Douglas Thmopson - Author and International Journalist

Jennifer Aniston Interview -


After a tiring time chasing the subject like a malevolent magnet Jennifer Aniston finally admits she wants to be bad.

The problem? She's simply no good at it.

‘I could get a tattoo, couldn't I?,' she asks flashing that ‘Friends' grin and trying but failing to mischievously roll her blue eyes.

‘I think tattoos are so sexy. Maybe I could get a symbol that means, like, life and love'.

Aniston's life -- and loves -- on and off screen are a running debate for the millions of ‘Friends' fans worldwide.

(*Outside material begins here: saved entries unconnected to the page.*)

Computed values

1. electron-induced dipolar dissociation of gaseous GeH$_{2}$(AsH$_{3}$) into H⁻ and GeH(AsH$_{3}$)⁺: CCSD(T)//ωB97X-D3(BJ) (remark: not checked against measurements) 0 K thermochemical limit for the reaction 8.97 eV
2. electron-induced dipolar dissociation of gaseous Ti(SH)$_{2}$ into Ti(SH)⁺ and SH⁻: r²SCAN-D4//ωB97X-D3(BJ) (remark: not checked against measurements) 0 K thermochemical limit for the reaction 8.32 eV
3. the gas-phase dissociative ionization e⁻ + disilazane → SiH3NH + SiH3⁺ + 2 e⁻: CCSD(T)//ωB97X-D3(BJ) (remark: not checked against measurements) 0 K thermochemical limit for the reaction 12.74 eV
4. gas-phase ion-pair formation e⁻ + GaH2(OMe) → GaH(OMe)⁺ + H⁻ + e⁻: CCSD(T)//ωB97X-D3(BJ) (remark: not checked against measurements) 0 K thermochemical limit for the reaction 9.74 eV
5. gas-phase dissociative electron attachment e⁻ + Ir(MeCp)(CO) → Ir(MeCp)⁻ + CO: ωB97M-V//ωB97X-D3(BJ) (remark: not checked against measurements; a ground state's spin is unsure) 0 K thermochemical limit for the reaction 1.75 eV
6. gas-phase dissociative electron attachment e⁻ + ZnMeI → ZnMe⁻ + I: B2GP-PLYP-D3(BJ)//ωB97X-D3(BJ) (remark: not checked against measurements) 0 K thermochemical limit for the reaction 2.69 eV
7. gas-phase EI fragmentation CFBr$_{2}$I + e⁻ → [CFBr$_{2}$]⁺ + I + 2e⁻: r²SCAN-D4//ωB97X-D3(BJ) 0 K thermochemical limit for the reaction 9.72 eV
8. gas-phase ion-pair formation e⁻ + GeH2(OMe) → GeH2⁻ + OCH3⁺ (rearranged) + e⁻: ωB97M-V//ωB97X-D3(BJ) (remark: not checked against measurements) 0 K thermochemical limit for the reaction 8.68 eV
9. gas-phase electron-impact dissociative ionization IrOI$_{2}$ + e⁻ → I⁺ + IrOI + 2e⁻: PBE0-D3(BJ)//ωB97X-D3(BJ) (remark: not checked against measurements; includes a large, rough spin-orbit shift; a ground state's spin is unsure) 0 K thermochemical limit for the reaction 12.81 eV
10. gas-phase dissociative electron attachment e⁻ + WCpH2 → WH2 + Cp⁻: PBE0-D3(BJ)//ωB97X-D3(BJ) (remark: not checked against measurements; a ground state's spin is unsure) 0 K thermochemical limit for the reaction 2.44 eV
11. gas-phase ion-pair formation e⁻ + SiMe(OMe) → Si(OMe)⁺ + CH3⁻ + e⁻: PBE0-D3(BJ)//ωB97X-D3(BJ) (remark: not checked against measurements) 0 K thermochemical limit for the reaction 9.49 eV
12. electron-induced dipolar dissociation of gaseous In(SH)$_{2}$ into In(SH)⁺ and SH⁻: ωB97M-V//ωB97X-D3(BJ) (remark: not checked against measurements) 0 K thermochemical limit for the reaction 7.66 eV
Simulation summary

Task: estimate the r²SCAN+rVV10 result for RuS2(100) on a NaLuS2(10-14) substrate.
Answer: work of separation W_sep 1.13 J m-2, smallest cross-interface atomic separation 2.62 Å and dipole-induced potential shift at the interface 0.95 eV

Task: estimate the r²SCAN+rVV10 result for V2C(111) on a ThTe(100) substrate.
Answer: work of separation W_sep 4.00 J m-2, smallest cross-interface atomic separation 2.43 Å and work function of V2C minus that of ThTe 0.04 eV

Task: estimate the r²SCAN+rVV10 result for Pm-3m ScAl3(100) on Im-3m Ra(100).
Answer: work of separation W_sep 1.02 J m-2, smallest cross-interface atomic separation 3.24 Å and work function of ScAl3 minus that of Ra 2.14 eV

Task: estimate the r²SCAN+rVV10 result for I-4 Ti3Ge(110) on F-43m SiC(110) (remark: this method failed a lab check: work of separation).
Answer: work of separation W_sep 3.49 J m-2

Computed values

PET-OMat-S (machine-learned potential) run on ilmenite-type NaNbO3 finished: average volume per atom = 13.5 Å^3/atom; vs observed: volume 12.83 Å³/atom (diffraction)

Pt2Tl2O7 pyrochlore; r²SCAN; highest polar longitudinal frequency: 679 cm-1
MnCsF4 [P4/n]; r2SCAN+U and HSE06; highest polar longitudinal frequency: 687 cm-1
BaGd2NiO5 [Immm]; r2SCAN+U and HSE06; highest polar longitudinal frequency: 769 cm-1
Ca2Sr2As2O [I4/mmm]; r2SCAN and r2SCAN+rVV10; highest polar longitudinal frequency: 431 cm-1
UNa4O5 [I4/m]; r²SCAN; highest polar longitudinal frequency: 688 cm-1
TaFe3Sr3Si2O14 [P321]; r2SCAN+U and HSE06; highest polar longitudinal frequency: 1016 cm-1
YCrTeO6 [P-31c]; r2SCAN+U and HSE06; highest polar longitudinal frequency: 750 cm-1
TaAgO2F2 [P2_1/m]; r²SCAN; highest polar longitudinal frequency: 918 cm-1
SnCr2MnO6 [R3]; r2SCAN+U and HSE06; highest polar longitudinal frequency: 704 cm-1
MnMgTeO6 [P312]; r2SCAN+U and HSE06; highest polar longitudinal frequency: 757 cm-1
MgBi2F12 [P-1]; r2SCAN and r2SCAN+rVV10; highest polar longitudinal frequency: 624 cm-1
HfAg2S3 [Cmce]; r²SCAN; highest polar longitudinal frequency: 340 cm-1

crystal	space group	system	theory	length of the H–Ge bond at the defect center in a supercell of 64 lattice sites with single-k-point sampling [angstrom]
zinc blende Si0.5Ge0.5	#216	V_Si–H_i, alloy with long-range order, defect charge 0, defect symmetry Cs	RPBE at r²SCAN's lattice	1.555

{"formula": "intermetallic Ni9AlSn2", "sg": "#139", "case": "I4/mmm order with 56% unlike pairs", "xc": "GGA-PBEsol", "net spin moment [μ_B/atom]": 0.04}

DFT results

compound  symmetry  method  linear dichroism in Be K-edge XAS [Mb]  BSE core-exciton binding energy of the first Be K-edge peak [eV]
tetragonal Be(NO3)2  I-42d, No. 122  BSE on r²SCAN  15.900  3.3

HfZrGa2 in P21/c by PBEsol => formation energy -0.63 eV/atom
Nb5TaC3N3 in P3m1, trigonal by PBEsol => formation energy -0.82 eV/atom
Mg2CdZnSe4 in Cm by rSCAN (remark: doubtful: it includes the strain energy of another functional's geometry) => formation energy -1.13 eV/atom
TiNi2Pd in P4/mmm, tetragonal by RPA@r²SCAN => formation energy -0.49 eV/atom
MoAg7 in I4/mmm, tetragonal by LDA (remark: not the ground state; doubtful: it includes the strain energy of another functional's geometry) => formation energy 0.40 eV/atom
KLi3S2 in R-3m by HSE06 (remark: doubtful: it includes the strain energy of another functional's geometry) => formation energy -1.28 eV/atom
ordered Sn0.5Si2.5C in Pmm2, orthorhombic by SCAN+rVV10 => formation energy 0.56 eV/atom
SnB2TiO6 in R-3, rhombohedral by PBEsol => formation energy -2.40 eV/atom
RbMgBiCl6 in P312 by HSE06 => formation energy -1.61 eV/atom
LaSc2ZnN in P4/mmm, tetragonal by MACE-MPA-0 (machine-learned potential) => formation energy -0.80 eV/atom
NiAgAl5 in R3m, rhombohedral by PET-OMat-S (machine-learned potential) => formation energy -0.04 eV/atom
ordered Mg0.25Cd0.625Zn0.125O in P4mm, tetragonal by rev-vdW-DF2 => formation energy -1.24 eV/atom
In2AgSb in Amm2, orthorhombic by WC (remark: doubtful: it includes the strain energy of another functional's geometry) => formation energy 0.07 eV/atom
Ag3Cu3Ga2 in Pmmm, orthorhombic by LDA => formation energy 0.01 eV/atom
BaMg2LaFe in Imma, orthorhombic, Imma order by r2SCAN => formation energy 0.24 eV/atom
Hf2RuPdP2 in I-42d, tetragonal by r2SCAN => formation energy -0.87 eV/atom
Au3Ag4Cu2Sn3 in P3m1, trigonal by PET-MAD-S 1.6 (machine-learned potential) => formation energy 0.15 eV/atom
ZrGaSn2 in I4/mmm, tetragonal by PET-OMAD-S (machine-learned potential) => formation energy -0.35 eV/atom
ZnTa4In5 in P4/mmm, tetragonal by r²SCAN+SOC => formation energy 0.17 eV/atom
Pb3Zn4S5Se2 in R3m, rhombohedral by r2SCAN => formation energy -0.68 eV/atom
NaBrI6 in R-3m by HSE06 (remark: doubtful: it includes the strain energy of another functional's geometry) => formation energy -0.49 eV/atom
Mn2FePtNi2 in P4mm, tetragonal by PBEsol => formation energy -0.03 eV/atom
NbCo2Al in P4/mmm, tetragonal by rSCAN => formation energy -0.28 eV/atom
BaSrMgGa2Sb4 in Cm by mBEEF (remark: doubtful: it includes the strain energy of another functional's geometry) => formation energy -0.62 eV/atom
TiVS2 in P312 by LDA (remark: doubtful: it includes the strain energy of another functional's geometry) => formation energy -1.42 eV/atom
BaCuPS4 in I-4, tetragonal by PBEsol => formation energy -0.85 eV/atom
In4NP2As in C2, monoclinic by optPBE-vdW (remark: doubtful: it includes the strain energy of another functional's geometry) => formation energy -0.07 eV/atom
YAgSe2 in C2/m, monoclinic by PET-OMAD-S (machine-learned potential) => formation energy -1.21 eV/atom
YScAu2Si2 in P3m1, trigonal by r2SCAN => formation energy -0.86 eV/atom
CoNi3Mn2 in P3m1, trigonal by r2SCAN (remark: doubtful: it includes the strain energy of another functional's geometry) => formation energy 0.20 eV/atom
Fe2InSe2 in I4/mmm, tetragonal by PBEsol => formation energy -0.17 eV/atom
SrBi2S4 in R-3m, rhombohedral by LDA (remark: doubtful: it includes the strain energy of another functional's geometry) => formation energy -1.01 eV/atom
| Crystal | Symmetry | Case | Functional | Volume [Å³/atom] |
|---|---|---|---|---|
| HfTa2S2Se4 | P3m1 | +3% biaxial strain in the (0001) plane | r2SCAN+D3(BJ) | 24.0 |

With r2SCAN meta-GGA, we obtain for Ca2Rh4PdAs3 [P-4m2] a mean Bader basin volume (Ca) of 13.2 Å³, a mean Bader basin volume (Rh) of 19.4 Å³, a mean Bader basin volume (Pd) of 18.0 Å³ and a mean Bader basin volume (As) of 18.7 Å³. Calculations on Y2Ni4AuGe3 [P-4m2] with r2SCAN meta-GGA yield a mean Bader basin volume (Y) of 15.0 Å³, a mean Bader basin volume (Ni) of 14.5 Å³, a mean Bader basin volume (Au) of 21.1 Å³ and a mean Bader basin volume (Ge) of 17.8 Å³. Calculations on Ba3Ag2S4 [C2/m] with r2SCAN+rVV10 yield a mean Bader basin volume (Ag) of 20.2 Å³, a mean Bader basin volume (Ba) of 26.1 Å³ and a mean Bader basin volume (S) of 29.3 Å³. Calculations on Ba2ZnSb2 [Ibam] with r2SCAN+rVV10 yield a mean Bader basin volume (Ba) of 30.6 Å³, a mean Bader basin volume (Zn) of 16.9 Å³ and a mean Bader basin volume (Sb) of 49.6 Å³.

According to DFT (r2SCAN), KNaAs3 [Fddd] has a volume of 27.9 Å³/atom.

Thousands of them bombard her daily with letters, packages( usually lingerie) and e-mail offers of marriage and other endeavours only professionally bad girls could conjure or contemplate.

Aniston,28, who is at present filming the fourth series of her role as the lapsed Jewish princess Rachel Green, smiles and gushes past it all.

The girl can't help it. She's a nice girl.

Her auburn hair is longer than the landmark TV cut and spills vampishly over her right eye. There's a dash of crimson on her lips and her ivory summer dress reveals ample cleavage.

About to be seen in her first movie star role the actress who has been on a carousel of celebrity since ‘Friends' began in 1994 is desperate to play the part. Still, she's a contradiction, a coy seductress.

Aniston doesn't want to hide her dark secrets. Instead, she'd like to find some.

Nevertheless, she does have concerns -- about the box office curse on the television ‘Friends'.

For the stars of the the Channel 4 sitcom the big screen has been unfriendly. David Schwimmer's ‘The Pallbearer' died with audiences last year earning only $5.6 million in America . Matt LeBlanc's baseball farce ‘Ed' struckout at just $3.5 million.

Now, Aniston is carrying the romantic comedy ‘Picture Perfect' on her nicely tanned shoulders. Can she take her TV stardom to the big screen with her? ‘ Will this be another “Friends” flop? I don't know.

‘I think we have all these expectations behind us because we're on this show that became a phenomenon. And there's this interesting process of bringing everybody down, to make us into failures.

‘I don't know why everybody doesn't just let things happen without making any final judgments on careers or having any prejudices.